Your instructions |
Nothing but the lines from the one containing "InPb (space group" through the final line of the listing should appear in the answer, each exactly as written.
::::::::
First-principles data

MgZnHg2S4 (space group I-42m), on the lattice of MgCdHg2S4 by HISS → calculated VBM–CBM gap 2.14 eV
NiCu2In4 (space group No. 166), at the lattice parameters of NiAu2In4 by DFT-HSE06 → calculated VBM–CBM gap 0.00 eV
VAu (space group No. 129), at the lattice parameters of TiAu by DFT-HSE06 → calculated VBM–CBM gap 0.00 eV
L12 Fe3Pt (space group No. 221), -2.4% biaxial strain parallel to (110) by TM → calculated VBM–CBM gap 0.00 eV
SiSn (space group Pmma), +2.4% biaxial strain in the (001) plane by SCAN0 → calculated VBM–CBM gap 0.87 eV
Ruddlesden-Popper dibarium stannate, +1% uniaxial strain parallel to [110] by r²SCANh+SOC → calculated VBM–CBM gap 4.23 eV
Zn2CdHg3O6 (space group No. 1) by DFT-r2SCAN (remark: doubtful: the gap is so narrow that the bands may be crossed or inverted) → calculated VBM–CBM gap 0.08 eV
InGa3As4 (space group No. 25), -0.5% biaxial strain parallel to (010) by HISS → calculated VBM–CBM gap 1.46 eV [measured: In0.25Ga0.75As (alloy, F-43m): band gap 1.18 eV (film, strained on GaAs, optical measurement)]
Mg3Hf2TiIr3Ga3 (space group No. 44) by HISS → calculated VBM–CBM gap 1.68 eV
BeZnGe2As4 (space group No. 82), -1% uniaxial strain parallel to [110] by r²SCAN-L → calculated VBM–CBM gap 0.74 eV
RbZn2BO3Cl2 (space group R32), at 3 GPa by DD-RSH-CAM+SOC → calculated VBM–CBM gap 8.50 eV [measured: RbZn2BO3Cl2 (R32) at ambient pressure: optical gap 6.25 eV (UV absorption edge)]
orthorhombic magnesium silicon nitride (space group No. 33) by M05 → calculated VBM–CBM gap 6.96 eV [measured: band gap 5.6 eV (X-ray emission and absorption)]
VTl2F4 (space group No. 139) by DFT-HSE06 (remark: doubtful) → calculated VBM–CBM gap 1.18 eV
NaAgF6 (space group No. 166), under 1.5 GPa pressure by DSH → calculated VBM–CBM gap 5.19 eV
LiCa2PSe (space group No. 123), (001)-plane biaxial strain: -4.5%, cell clamped out of plane by DD-r²SCANH → calculated VBM–CBM gap 2.60 eV
Mn4Pt3Ni (space group No. 123) by LDA (VWN) → calculated VBM–CBM gap 0.00 eV
Sn3S3Se2Te (space group P3m1) by rVV10+SOC → calculated VBM–CBM gap 0.00 eV
Na7TaO6 (space group No. 146) by DFT-HSE06 → calculated VBM–CBM gap 4.36 eV
SnSi3 (space group No. 63), (001)-plane biaxial strain: -3%, cell clamped out of plane by DFT-HSE06 → calculated VBM–CBM gap 0.00 eV
Al3B2P3As2 (space group No. 160) by r²SCAN+SOC → calculated VBM–CBM gap 0.76 eV
CaPt6B2 (space group No. 191) by optB86b-vdW → calculated VBM–CBM gap 0.00 eV
Be2Zn2Te3Se (space group No. 5) by DFT-HSE06 → calculated VBM–CBM gap 2.70 eV
InPb (space group Fddd) by DFT-HSE06 → calculated VBM–CBM gap 0.00 eV [measured: InPb (phase not stated): band gap 0 eV (a metal, no gap)]
BaCdOSe (space group No. 186), -0.75% biaxial strain parallel to (0001) by r²SCAN+D4 → calculated VBM–CBM gap 2.17 eV
Ta2NbNi (space group P4/mmm) by DFT-HSE06 → calculated VBM–CBM gap 0.00 eV
In4S4TeSe (space group C2/m) by r²SCAN+rVV10 → calculated VBM–CBM gap 0.30 eV
2H-niobium(IV) sulfide (space group No. 194) by MS1 → calculated VBM–CBM gap 0.00 eV [measured: band gap 0 eV (2H, a metal, no gap)]
K4PtP2S8 (space group No. 2) by B3LYP → calculated VBM–CBM gap 3.54 eV
Cd3Al2Te6 (space group No. 146), at the lattice parameters of Zn3Al2Te6 by DFT-HSE06 → calculated VBM–CBM gap 2.27 eV
NaNCO (space group No. 160) by DFT-HSE06 → calculated VBM–CBM gap 5.94 eV
D022 VNi3 (space group I4/mmm), -1.5% biaxial strain in the (001) plane by DFT-r2SCAN → calculated VBM–CBM gap 0.00 eV
TiAuZn2 (space group No. 216) by vdW-DF → calculated VBM–CBM gap 0.00 eV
::::::::
Reply to the task |
InPb (space group Fddd) by DFT-HSE06 → calculated VBM–CBM gap 0.00 eV [measured: InPb (phase not stated): band gap 0 eV (a metal, no gap)]
BaCdOSe (space group No. 186), -0.75% biaxial strain parallel to (0001) by r²SCAN+D4 → calculated VBM–CBM gap 2.17 eV
Ta2NbNi (space group P4/mmm) by DFT-HSE06 → calculated VBM–CBM gap 0.00 eV
In4S4TeSe (space group C2/m) by r²SCAN+rVV10 → calculated VBM–CBM gap 0.30 eV
2H-niobium(IV) sulfide (space group No. 194) by MS1 → calculated VBM–CBM gap 0.00 eV [measured: band gap 0 eV (2H, a metal, no gap)]
K4PtP2S8 (space group No. 2) by B3LYP → calculated VBM–CBM gap 3.54 eV
Cd3Al2Te6 (space group No. 146), at the lattice parameters of Zn3Al2Te6 by DFT-HSE06 → calculated VBM–CBM gap 2.27 eV
NaNCO (space group No. 160) by DFT-HSE06 → calculated VBM–CBM gap 5.94 eV
D022 VNi3 (space group I4/mmm), -1.5% biaxial strain in the (001) plane by DFT-r2SCAN → calculated VBM–CBM gap 0.00 eV
TiAuZn2 (space group No. 216) by vdW-DF → calculated VBM–CBM gap 0.00 eV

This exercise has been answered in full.